R (Hurley) v Secretary of State for Business Innovation and Skills [2012] EWHC 201

Subjects: Education – Public Sector Equality Duty – Race and Disability

Cs were students who aspired to study at university. They sought to challenge by way of JR D's decision to increase the maximum amount which universities were permitted to charge students to £9,000. They challenged the decision on the basis that the decision was contrary to the right to education in Articles 2 and 14 of Protocol 1 of the European Convention on Human Rights and was in breach of the public sector equality duty. The High Court held that the decision did breach the public sector equality duty.
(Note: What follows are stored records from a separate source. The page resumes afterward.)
Relaxed structures: Ag2CuInS4

One point defect at a time was put into Ag2CuInS4: Ag vacancy (site 2 of 2); Li interstitial. The perfect cell has 32 atoms. Its lattice was held, and the atoms relaxed.

Ag2CuInS4 (I-4), relaxed in r2SCAN+SOC:
{"group": "I-4", "cell": {"a": 5.685, "c": 10.886}, "sites": [["Ag", "2a", 0, 0, 0], ["Ag", "2c", 0, 0.5, 0.25], ["Cu", "2b", 0, 0, 0.5], ["In", "2d", 0, 0.5, 0.75], ["S", "8g", 0.2313, 0.2324, 0.6165]]}

A neutral Ag vacancy (site 2 of 2) in Ag2CuInS4 (I-4), 32-atom cell, relaxed in r2SCAN:
{"group": "I-4", "cell": {"a": 8.042, "c": 21.766}, "sites": [["Ag", "2a", 0, 0, 0], ["Ag", "2b", 0, 0, 0.5], ["Ag", "2c", 0, 0.5, 0.25], ["Ag", "8g", 0.2437, 0.2524, 0.8714], ["Cu", "8g", 0.244, 0.7482, 0.8729], ["In", "4e", 0, 0, 0.2473], ["In", "4f", 0, 0.5, 0.002], ["S", "8g", 0.0174, 0.2484, 0.0687], ["S", "8g", 0.0182, 0.2521, 0.5665], ["S", "8g", 0.0185, 0.7514, 0.3171], ["S", "8g", 0.0192, 0.7412, 0.8133]]}

A neutral Ag vacancy (site 2 of 2) in Ag2CuInS4 (I-4), 32-atom cell, relaxed in PBEsol:
{"group": "I-4", "cell": {"a": 7.926, "c": 21.72}, "sites": [["Ag", "2a", 0, 0, 0], ["Ag", "2b", 0, 0, 0.5], ["Ag", "2c", 0, 0.5, 0.25], ["Ag", "8g", 0.2436, 0.2525, 0.8717], ["Cu", "8g", 0.2438, 0.7483, 0.8727], ["In", "4e", 0, 0, 0.2469], ["In", "4f", 0, 0.5, 0.002], ["S", "8g", 0.0161, 0.2451, 0.0692], ["S", "8g", 0.017, 0.249, 0.5671], ["S", "8g", 0.0171, 0.7486, 0.3174], ["S", "8g", 0.0175, 0.7362, 0.8129]]}

A neutral Ag vacancy (site 2 of 2) in Ag2CuInS4 (I-4), 32-atom cell, relaxed in r2SCAN+SOC:
{"group": "I-4", "cell": {"a": 8.039, "c": 21.772}, "sites": [["Ag", "2a", 0, 0, 0], ["Ag", "2b", 0, 0, 0.5], ["Ag", "2c", 0, 0.5, 0.25], ["Ag", "8g", 0.2438, 0.2529, 0.8714], ["Cu", "8g", 0.2441, 0.7487, 0.8729], ["In", "4e", 0, 0, 0.2472], ["In", "4f", 0, 0.5, 0.002], ["S", "8g", 0.0169, 0.2484, 0.0687], ["S", "8g", 0.0184, 0.7514, 0.317], ["S", "8g", 0.0185, 0.252, 0.5664], ["S", "8g", 0.0191, 0.7412, 0.8133]]}

A neutral Li interstitial in Ag2CuInS4 (I-4), 32-atom cell, relaxed in r2SCAN:
33
Lattice="-5.6867 -5.6867 0 -5.6867 5.6867 0 -5.6867 0 -10.8832" pbc="T T T"
Cu -8.53 -2.843 -10.882
Ag -5.687 0 -10.821
Ag -11.373 0 -10.695
S -9.827 -1.551 -9.574
S -7.222 1.55 -9.627
S -12.919 1.551 -9.574
S -9.838 4.137 -9.627
In -11.376 -2.861 -8.161
Ag -14.246 -0.017 -8.164
Ag -8.501 0.017 -8.164
In -11.371 2.861 -8.161
S -10.07 -4.377 -6.702
S -12.695 -1.328 -6.74
S -6.99 -1.309 -6.702
S -10.052 1.328 -6.74
Ag -8.53 -2.843 -5.481
Cu -11.373 0 -5.502
Ag -8.53 2.843 -5.483
Cu -5.687 0 -5.44
S -6.973 -4.351 -4.235
S -10.087 -1.335 -4.235
S -4.315 -1.284 -4.122
S -7.058 1.284 -4.122
Ag -5.71 -2.874 -2.722
In -8.702 0.015 -2.725
In -2.671 -0.015 -2.725
Ag -5.664 2.874 -2.722
Li -5.687 0 -2.6
S -7.239 -1.435 -1.31
S -4.134 1.435 -1.31
S -9.897 1.552 -1.224
S -7.163 4.135 -1.224
Cu -8.53 -2.843 -0.036

A neutral Li interstitial in Ag2CuInS4 (I-4), 32-atom cell, relaxed in PBEsol:
33
Lattice="-5.6042 -5.6042 0 -5.6042 5.6042 0 -5.6042 0 -10.8599" pbc="T T T"
Cu -8.406 -2.802 -10.85
Ag -5.604 0 -10.804
Ag -11.208 0 -10.723
S -9.681 -1.497 -9.566
S -12.736 1.497 -9.566
S -7.125 1.502 -9.61
S -9.688 4.102 -9.61
In -11.21 -2.814 -8.143
Ag -14.046 -0.006 -8.143
Ag -8.371 0.006 -8.143
In -11.207 2.814 -8.143
S -9.906 -4.318 -6.673
S -12.538 -1.296 -6.718
S -6.907 -1.286 -6.673
S -9.879 1.296 -6.718
Ag -8.406 -2.802 -5.461
Cu -11.208 0 -5.489
Ag -8.406 2.802 -5.475
Cu -5.604 0 -5.41
S -6.856 -4.261 -4.231
S -9.956 -1.344 -4.231
S -4.25 -1.292 -4.13
S -6.958 1.292 -4.13
Ag -5.624 -2.813 -2.716
In -8.587 0.015 -2.717
In -2.622 -0.015 -2.717
Ag -5.584 2.813 -2.716
Li -5.604 0 -2.611
S -7.123 -1.431 -1.293
S -4.085 1.431 -1.293
S -9.778 1.544 -1.21
S -7.034 4.06 -1.21
Cu -8.406 -2.802 -0.027

A neutral Li interstitial in Ag2CuInS4 (I-4), 32-atom cell, relaxed in r2SCAN+SOC:
33
Lattice="-5.6847 -5.6847 0 -5.6847 5.6847 0 -5.6847 0 -10.8861" pbc="T T T"
Cu -8.527 -2.842 -10.884
Ag -5.685 0 -10.825
Ag -11.369 0 -10.698
S -9.824 -1.549 -9.576
S -12.915 1.549 -9.576
S -7.218 1.549 -9.63
S -9.836 4.136 -9.63
In -11.371 -2.861 -8.163
Ag -14.24 -0.018 -8.167
Ag -8.499 0.018 -8.167
In -11.368 2.861 -8.163
S -10.065 -4.376 -6.704
S -12.69 -1.329 -6.742
S -6.989 -1.309 -6.704
S -10.048 1.329 -6.742
Ag -8.527 -2.842 -5.481
Cu -11.369 0 -5.504
Ag -8.527 2.842 -5.484
Cu -5.685 0 -5.443
S -6.97 -4.35 -4.236
S -10.084 -1.335 -4.236
S -4.314 -1.284 -4.123
S -7.055 1.284 -4.123
Ag -5.707 -2.873 -2.722
In -8.698 0.015 -2.726
In -2.671 -0.015 -2.726
Ag -5.662 2.873 -2.722
Li -5.685 0 -2.601
S -7.236 -1.435 -1.31
S -4.133 1.435 -1.31
S -9.893 1.551 -1.225
S -7.161 4.134 -1.225
Cu -8.527 -2.842 -0.035

Relaxed structures from a DFT study of a single Al adatom on Al(111) with Si in a quarter of its top layer

They can include metastable forms and reference structures, such as a clean host or a free molecule. Learned potentials proposed many of the starting structures, and made any amorphous part.

A clean slab (Al60Si4), relaxed in r2SCAN+rVV10 with the first 32 atoms held:
64
Lattice="11.284 0 0 5.642 9.7722 0 0 0 22.4" pbc="T T F"
Al 1.411 0.814 2
Al 4.232 0.814 2
Al 7.053 0.814 2
Al 9.874 0.814 2
Al 2.821 3.257 2
Al 5.642 3.257 2
Al 8.463 3.257 2
Al 11.284 3.257 2
Al 4.232 5.701 2
Al 7.053 5.701 2
Al 9.874 5.701 2
Al 12.695 5.701 2
Al 5.642 8.144 2
Al 8.463 8.144 2
Al 11.284 8.144 2
Al 14.105 8.144 2
Al 2.821 1.629 4.303
Al 5.642 1.629 4.303
Al 8.463 1.629 4.303
Al 11.284 1.629 4.303
Al 4.232 4.072 4.303
Al 7.053 4.072 4.303
Al 9.874 4.072 4.303
Al 12.695 4.072 4.303
Al 5.642 6.515 4.303
Al 8.463 6.515 4.303
Al 11.284 6.515 4.303
Al 14.105 6.515 4.303
Al 7.053 8.958 4.303
Al 9.874 8.958 4.303
Al 12.695 8.958 4.303
Al 15.515 8.958 4.303
Al 4.231 2.443 6.559
Al 9.873 2.443 6.559
Al 7.053 2.451 6.583
Al 12.695 2.451 6.583
Al 5.648 4.883 6.583
Al 8.457 4.883 6.583
Al 11.29 4.883 6.583
Al 14.099 4.883 6.583
Al 7.053 7.329 6.559
Al 9.874 7.337 6.583
Al 12.695 7.329 6.559
Al 15.516 7.337 6.583
Al 8.469 9.769 6.583
Al 11.278 9.769 6.583
Al 14.111 9.769 6.583
Al 16.92 9.769 6.583
Si 1.411 0.814 8.731
Si 7.053 0.814 8.731
Si 4.232 5.701 8.731
Si 9.874 5.701 8.731
Al 4.231 0.818 8.891
Al 9.873 0.818 8.891
Al 2.824 3.256 8.891
Al 5.639 3.256 8.891
Al 8.466 3.256 8.891
Al 11.281 3.256 8.891
Al 7.053 5.704 8.891
Al 12.695 5.704 8.891
Al 5.645 8.142 8.891
Al 8.46 8.142 8.891
Al 11.287 8.142 8.891
Al 14.102 8.142 8.891

A clean slab (Al60Si4), relaxed in PBEsol with the first 32 atoms held:
64
Lattice="11.3542 0 0 5.6771 9.833 0 0 0 22.5393" pbc="T T F"
Al 1.419 0.819 2.012
Al 4.258 0.819 2.012
Al 7.096 0.819 2.012
Al 9.935 0.819 2.012
Al 2.839 3.278 2.012
Al 5.677 3.278 2.012
Al 8.516 3.278 2.012
Al 11.354 3.278 2.012
Al 4.258 5.736 2.012
Al 7.096 5.736 2.012
Al 9.935 5.736 2.012
Al 12.774 5.736 2.012
Al 5.677 8.194 2.012
Al 8.516 8.194 2.012
Al 11.354 8.194 2.012
Al 14.193 8.194 2.012
Al 2.838 1.639 4.33
Al 5.677 1.639 4.33
Al 8.516 1.639 4.33
Al 11.354 1.639 4.33
Al 4.258 4.097 4.33
Al 7.096 4.097 4.33
Al 9.935 4.097 4.33
Al 12.774 4.097 4.33
Al 5.677 6.555 4.33
Al 8.516 6.555 4.33
Al 11.354 6.555 4.33
Al 14.193 6.555 4.33
Al 7.096 9.014 4.33
Al 9.935 9.014 4.33
Al 12.774 9.014 4.33
Al 15.612 9.014 4.33
Al 4.258 2.458 6.585
Al 7.096 2.466 6.61
Al 9.935 2.458 6.585
Al 12.774 2.466 6.61
Al 5.684 4.913 6.61
Al 8.509 4.913 6.61
Al 11.361 4.913 6.61
Al 14.186 4.913 6.61
Al 7.096 7.375 6.585
Al 9.935 7.383 6.61
Al 12.774 7.375 6.585
Al 15.612 7.383 6.61
Al 8.523 9.829 6.61
Al 11.347 9.829 6.61
Al 14.2 9.829 6.61
Al 17.024 9.829 6.61
Si 1.419 0.819 8.755
Si 7.096 0.819 8.755
Si 4.258 5.736 8.755
Si 9.935 5.736 8.755
Al 4.258 0.826 8.922
Al 9.935 0.826 8.922
Al 2.844 3.275 8.922
Al 5.671 3.275 8.922
Al 8.521 3.275 8.922
Al 11.349 3.275 8.922
Al 7.096 5.742 8.922
Al 12.774 5.742 8.922
Al 5.683 8.191 8.922
Al 8.51 8.191 8.922
Al 11.36 8.191 8.922
Al 14.187 8.191 8.922

A clean slab (Al60Si4), relaxed in RPBE with the first 32 atoms held:
64
Lattice="11.4993 0 0 5.7497 9.9587 0 0 0 22.8274" pbc="T T F"
Al 1.437 0.83 2.038
Al 4.312 0.83 2.038
Al 7.187 0.83 2.038
Al 10.062 0.83 2.038
Al 2.875 3.32 2.038
Al 5.75 3.32 2.038
Al 8.625 3.32 2.038
Al 11.499 3.32 2.038
Al 4.312 5.809 2.038
Al 7.187 5.809 2.038
Al 10.062 5.809 2.038
Al 12.937 5.809 2.038
Al 5.75 8.299 2.038
Al 8.624 8.299 2.038
Al 11.499 8.299 2.038
Al 14.374 8.299 2.038
Al 2.875 1.66 4.385
Al 5.75 1.66 4.385
Al 8.625 1.66 4.385
Al 11.499 1.66 4.385
Al 4.312 4.149 4.385
Al 7.187 4.149 4.385
Al 10.062 4.149 4.385
Al 12.937 4.149 4.385
Al 5.75 6.639 4.385
Al 8.624 6.639 4.385
Al 11.499 6.639 4.385
Al 14.374 6.639 4.385
Al 7.187 9.129 4.385
Al 10.062 9.129 4.385
Al 12.937 9.129 4.385
Al 15.812 9.129 4.385
Al 4.312 2.49 6.655
Al 7.187 2.498 6.684
Al 10.062 2.49 6.655
Al 12.937 2.498 6.684
Al 5.757 4.975 6.684
Al 8.618 4.975 6.684
Al 11.506 4.975 6.684
Al 14.367 4.975 6.684
Al 7.187 7.469 6.655
Al 10.062 7.477 6.684
Al 12.937 7.469 6.655
Al 15.812 7.477 6.684
Al 8.631 9.955 6.684
Al 11.492 9.955 6.684
Al 14.381 9.955 6.684
Al 17.242 9.955 6.684
Si 1.437 0.83 8.852
Si 7.187 0.83 8.852
Si 4.312 5.809 8.852
Si 10.062 5.809 8.852
Al 4.312 0.838 9.016
Al 10.062 0.838 9.016
Al 2.882 3.316 9.016
Al 5.743 3.316 9.016
Al 8.631 3.316 9.016
Al 11.492 3.316 9.016
Al 7.187 5.817 9.016
Al 12.937 5.817 9.016
Al 5.756 8.295 9.016
Al 8.618 8.295 9.016
Al 11.506 8.295 9.016
Al 14.367 8.295 9.016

This summary focuses on the disability issues only.



Elias J held that D had not given proper consideration to the public sector equality duty. The focus of the equality impact assessment had been on persons with protected characteristics in lower socio-economic groups. This was not the same as considering the issues in respect of each characteristic. The evidence did not show that the EIA in this case had considered the full package of reforms.

While D had not given rigorous attention to the overall package of measures the particular decision to fix fees at the level reflected in the regulations had been the subject of appropriate analysis. Furthermore interested parties, such as universities, students and the government had all made plans based on the assumption that fees would be charged and it would cause administrative chaos and have significant economic implications if the regulations were to be quashed. This, combined with the fact that there had been substantial compliance with respect of the fee structure, meant that a quashing order was inappropriate.

Although Article 2 of Protocol 1 was engaged and the fee structure did restrict that right it was a proportionate means of achieving a legitimate aim. Elias J stated that only in exceptional cases would the charging of fees in a non-discriminatory fashion result in a breach of the right. Article 14 was not breached. There was no indirect discrimination in the provision of higher education. The package had to be considered in the round. The availability of finance in respect of fees and other measures mitigated the effect of the increase in fees and so it was not sufficiently clear that Cs as a group would be disadvantaged.


Where the quashing of a decision would have very significant practical consequences the court is unlikely to grant a quashing order. This judgment also emphasizes the importance of considering the facts as a whole. The decision may have been only one part of a broader decision dealing with a variety of matters and which, when taken as a whole, meant that the effect ofthe measure in question was mitigated or diminished.